* What is being asked *
Write out the full set of records below exactly.

============================================================

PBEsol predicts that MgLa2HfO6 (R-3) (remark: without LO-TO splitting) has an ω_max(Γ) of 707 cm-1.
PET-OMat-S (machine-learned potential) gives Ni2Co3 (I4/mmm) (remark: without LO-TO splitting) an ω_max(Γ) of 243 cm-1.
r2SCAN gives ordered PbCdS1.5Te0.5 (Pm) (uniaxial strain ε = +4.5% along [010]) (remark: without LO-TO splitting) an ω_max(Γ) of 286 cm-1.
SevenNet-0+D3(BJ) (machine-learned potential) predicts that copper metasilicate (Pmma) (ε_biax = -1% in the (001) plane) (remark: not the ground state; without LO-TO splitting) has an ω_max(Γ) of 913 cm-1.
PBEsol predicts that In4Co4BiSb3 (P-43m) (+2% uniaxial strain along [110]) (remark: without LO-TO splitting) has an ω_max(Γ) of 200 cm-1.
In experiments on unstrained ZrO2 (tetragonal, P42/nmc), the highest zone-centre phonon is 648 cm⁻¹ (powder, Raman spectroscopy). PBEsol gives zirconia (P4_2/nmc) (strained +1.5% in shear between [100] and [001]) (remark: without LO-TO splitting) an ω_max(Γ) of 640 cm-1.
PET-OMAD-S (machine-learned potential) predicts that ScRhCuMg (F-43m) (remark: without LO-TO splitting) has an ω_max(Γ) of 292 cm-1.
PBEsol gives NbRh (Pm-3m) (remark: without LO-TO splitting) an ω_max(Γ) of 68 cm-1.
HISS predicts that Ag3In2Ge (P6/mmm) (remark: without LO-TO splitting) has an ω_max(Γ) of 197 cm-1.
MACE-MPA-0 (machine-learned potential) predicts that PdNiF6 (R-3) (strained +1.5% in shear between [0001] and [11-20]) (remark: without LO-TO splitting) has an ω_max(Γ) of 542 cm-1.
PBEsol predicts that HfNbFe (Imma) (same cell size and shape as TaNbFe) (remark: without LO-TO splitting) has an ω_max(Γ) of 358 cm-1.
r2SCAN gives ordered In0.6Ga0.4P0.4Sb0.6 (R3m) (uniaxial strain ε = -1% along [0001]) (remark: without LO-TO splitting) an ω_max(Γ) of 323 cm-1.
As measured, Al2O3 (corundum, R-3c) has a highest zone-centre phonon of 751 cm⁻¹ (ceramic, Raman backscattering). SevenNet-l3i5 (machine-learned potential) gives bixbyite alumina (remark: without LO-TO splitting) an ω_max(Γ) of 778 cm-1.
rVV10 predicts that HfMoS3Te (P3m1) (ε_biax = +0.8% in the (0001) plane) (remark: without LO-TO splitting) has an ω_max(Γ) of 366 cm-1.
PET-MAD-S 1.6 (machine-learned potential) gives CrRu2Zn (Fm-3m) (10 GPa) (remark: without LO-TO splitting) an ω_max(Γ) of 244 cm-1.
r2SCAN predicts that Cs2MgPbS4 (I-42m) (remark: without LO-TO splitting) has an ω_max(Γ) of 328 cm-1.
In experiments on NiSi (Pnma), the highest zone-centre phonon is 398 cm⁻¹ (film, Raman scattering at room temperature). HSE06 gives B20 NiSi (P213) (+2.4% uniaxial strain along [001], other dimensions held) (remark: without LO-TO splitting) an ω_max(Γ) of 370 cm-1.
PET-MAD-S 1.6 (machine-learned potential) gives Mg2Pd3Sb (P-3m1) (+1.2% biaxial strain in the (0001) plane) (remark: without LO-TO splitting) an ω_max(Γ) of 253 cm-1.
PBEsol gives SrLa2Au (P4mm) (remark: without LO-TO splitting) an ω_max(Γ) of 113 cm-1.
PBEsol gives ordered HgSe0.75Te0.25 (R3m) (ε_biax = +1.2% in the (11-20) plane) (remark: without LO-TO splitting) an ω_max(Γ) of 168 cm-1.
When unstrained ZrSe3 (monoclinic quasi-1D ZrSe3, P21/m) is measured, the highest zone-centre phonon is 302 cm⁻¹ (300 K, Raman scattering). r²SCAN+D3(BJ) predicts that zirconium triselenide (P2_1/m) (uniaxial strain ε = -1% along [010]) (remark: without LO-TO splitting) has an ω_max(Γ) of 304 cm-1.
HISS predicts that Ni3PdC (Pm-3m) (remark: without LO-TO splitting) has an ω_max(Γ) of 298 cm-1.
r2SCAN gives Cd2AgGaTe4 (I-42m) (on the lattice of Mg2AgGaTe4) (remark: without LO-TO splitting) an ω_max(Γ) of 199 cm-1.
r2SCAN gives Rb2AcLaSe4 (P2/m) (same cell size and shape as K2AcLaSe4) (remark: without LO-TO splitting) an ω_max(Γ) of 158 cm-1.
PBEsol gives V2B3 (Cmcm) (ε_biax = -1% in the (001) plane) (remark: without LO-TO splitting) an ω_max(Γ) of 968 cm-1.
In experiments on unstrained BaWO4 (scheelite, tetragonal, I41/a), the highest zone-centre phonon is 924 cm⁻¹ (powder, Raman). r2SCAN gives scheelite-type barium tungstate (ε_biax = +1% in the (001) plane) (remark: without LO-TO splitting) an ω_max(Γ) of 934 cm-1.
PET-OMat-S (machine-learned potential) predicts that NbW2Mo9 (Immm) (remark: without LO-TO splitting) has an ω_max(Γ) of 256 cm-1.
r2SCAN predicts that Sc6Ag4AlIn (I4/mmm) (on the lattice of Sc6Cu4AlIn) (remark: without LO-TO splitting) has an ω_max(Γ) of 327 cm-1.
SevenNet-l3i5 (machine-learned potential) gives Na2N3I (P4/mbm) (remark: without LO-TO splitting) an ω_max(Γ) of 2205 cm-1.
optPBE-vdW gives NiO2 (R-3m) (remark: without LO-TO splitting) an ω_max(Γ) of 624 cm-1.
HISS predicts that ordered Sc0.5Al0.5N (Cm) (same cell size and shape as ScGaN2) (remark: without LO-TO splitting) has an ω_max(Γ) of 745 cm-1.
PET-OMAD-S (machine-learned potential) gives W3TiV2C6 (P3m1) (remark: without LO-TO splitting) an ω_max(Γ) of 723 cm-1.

============================================================

* Exercise result *
PBEsol predicts that MgLa2HfO6 (R-3) (remark: without LO-TO splitting) has an ω_max(Γ) of 707 cm-1.
PET-OMat-S (machine-learned potential) gives Ni2Co3 (I4/mmm) (remark: without LO-TO splitting) an ω_max(Γ) of 243 cm-1.
r2SCAN gives ordered PbCdS1.5Te0.5 (Pm) (uniaxial strain ε = +4.5% along [010]) (remark: without LO-TO splitting) an ω_max(Γ) of 286 cm-1.
SevenNet-0+D3(BJ) (machine-learned potential) predicts that copper metasilicate (Pmma) (ε_biax = -1% in the (001) plane) (remark: not the ground state; without LO-TO splitting) has an ω_max(Γ) of 913 cm-1.
PBEsol predicts that In4Co4BiSb3 (P-43m) (+2% uniaxial strain along [110]) (remark: without LO-TO splitting) has an ω_max(Γ) of 200 cm-1.
In experiments on unstrained ZrO2 (tetragonal, P42/nmc), the highest zone-centre phonon is 648 cm⁻¹ (powder, Raman spectroscopy). PBEsol gives zirconia (P4_2/nmc) (strained +1.5% in shear between [100] and [001]) (remark: without LO-TO splitting) an ω_max(Γ) of 640 cm-1.
PET-OMAD-S (machine-learned potential) predicts that ScRhCuMg (F-43m) (remark: without LO-TO splitting) has an ω_max(Γ) of 292 cm-1.
PBEsol gives NbRh (Pm-3m) (remark: without LO-TO splitting) an ω_max(Γ) of 68 cm-1.
HISS predicts that Ag3In2Ge (P6/mmm) (remark: without LO-TO splitting) has an ω_max(Γ) of 197 cm-1.
MACE-MPA-0 (machine-learned potential) predicts that PdNiF6 (R-3) (strained +1.5% in shear between [0001] and [11-20]) (remark: without LO-TO splitting) has an ω_max(Γ) of 542 cm-1.
PBEsol predicts that HfNbFe (Imma) (same cell size and shape as TaNbFe) (remark: without LO-TO splitting) has an ω_max(Γ) of 358 cm-1.
r2SCAN gives ordered In0.6Ga0.4P0.4Sb0.6 (R3m) (uniaxial strain ε = -1% along [0001]) (remark: without LO-TO splitting) an ω_max(Γ) of 323 cm-1.
As measured, Al2O3 (corundum, R-3c) has a highest zone-centre phonon of 751 cm⁻¹ (ceramic, Raman backscattering). SevenNet-l3i5 (machine-learned potential) gives bixbyite alumina (remark: without LO-TO splitting) an ω_max(Γ) of 778 cm-1.
rVV10 predicts that HfMoS3Te (P3m1) (ε_biax = +0.8% in the (0001) plane) (remark: without LO-TO splitting) has an ω_max(Γ) of 366 cm-1.
PET-MAD-S 1.6 (machine-learned potential) gives CrRu2Zn (Fm-3m) (10 GPa) (remark: without LO-TO splitting) an ω_max(Γ) of 244 cm-1.
r2SCAN predicts that Cs2MgPbS4 (I-42m) (remark: without LO-TO splitting) has an ω_max(Γ) of 328 cm-1.
In experiments on NiSi (Pnma), the highest zone-centre phonon is 398 cm⁻¹ (film, Raman scattering at room temperature). HSE06 gives B20 NiSi (P213) (+2.4% uniaxial strain along [001], other dimensions held) (remark: without LO-TO splitting) an ω_max(Γ) of 370 cm-1.
PET-MAD-S 1.6 (machine-learned potential) gives Mg2Pd3Sb (P-3m1) (+1.2% biaxial strain in the (0001) plane) (remark: without LO-TO splitting) an ω_max(Γ) of 253 cm-1.
PBEsol gives SrLa2Au (P4mm) (remark: without LO-TO splitting) an ω_max(Γ) of 113 cm-1.
PBEsol gives ordered HgSe0.75Te0.25 (R3m) (ε_biax = +1.2% in the (11-20) plane) (remark: without LO-TO splitting) an ω_max(Γ) of 168 cm-1.
When unstrained ZrSe3 (monoclinic quasi-1D ZrSe3, P21/m) is measured, the highest zone-centre phonon is 302 cm⁻¹ (300 K, Raman scattering). r²SCAN+D3(BJ) predicts that zirconium triselenide (P2_1/m) (uniaxial strain ε = -1% along [010]) (remark: without LO-TO splitting) has an ω_max(Γ) of 304 cm-1.
HISS predicts that Ni3PdC (Pm-3m) (remark: without LO-TO splitting) has an ω_max(Γ) of 298 cm-1.
r2SCAN gives Cd2AgGaTe4 (I-42m) (on the lattice of Mg2AgGaTe4) (remark: without LO-TO splitting) an ω_max(Γ) of 199 cm-1.
r2SCAN gives Rb2AcLaSe4 (P2/m) (same cell size and shape as K2AcLaSe4) (remark: without LO-TO splitting) an ω_max(Γ) of 158 cm-1.
PBEsol gives V2B3 (Cmcm) (ε_biax = -1% in the (001) plane) (remark: without LO-TO splitting) an ω_max(Γ) of 968 cm-1.
In experiments on unstrained BaWO4 (scheelite, tetragonal, I41/a), the highest zone-centre phonon is 924 cm⁻¹ (powder, Raman). r2SCAN gives scheelite-type barium tungstate (ε_biax = +1% in the (001) plane) (remark: without LO-TO splitting) an ω_max(Γ) of 934 cm-1.
PET-OMat-S (machine-learned potential) predicts that NbW2Mo9 (Immm) (remark: without LO-TO splitting) has an ω_max(Γ) of 256 cm-1.
r2SCAN predicts that Sc6Ag4AlIn (I4/mmm) (on the lattice of Sc6Cu4AlIn) (remark: without LO-TO splitting) has an ω_max(Γ) of 327 cm-1.
SevenNet-l3i5 (machine-learned potential) gives Na2N3I (P4/mbm) (remark: without LO-TO splitting) an ω_max(Γ) of 2205 cm-1.
optPBE-vdW gives NiO2 (R-3m) (remark: without LO-TO splitting) an ω_max(Γ) of 624 cm-1.
HISS predicts that ordered Sc0.5Al0.5N (Cm) (same cell size and shape as ScGaN2) (remark: without LO-TO splitting) has an ω_max(Γ) of 745 cm-1.
PET-OMAD-S (machine-learned potential) gives W3TiV2C6 (P3m1) (remark: without LO-TO splitting) an ω_max(Γ) of 723 cm-1.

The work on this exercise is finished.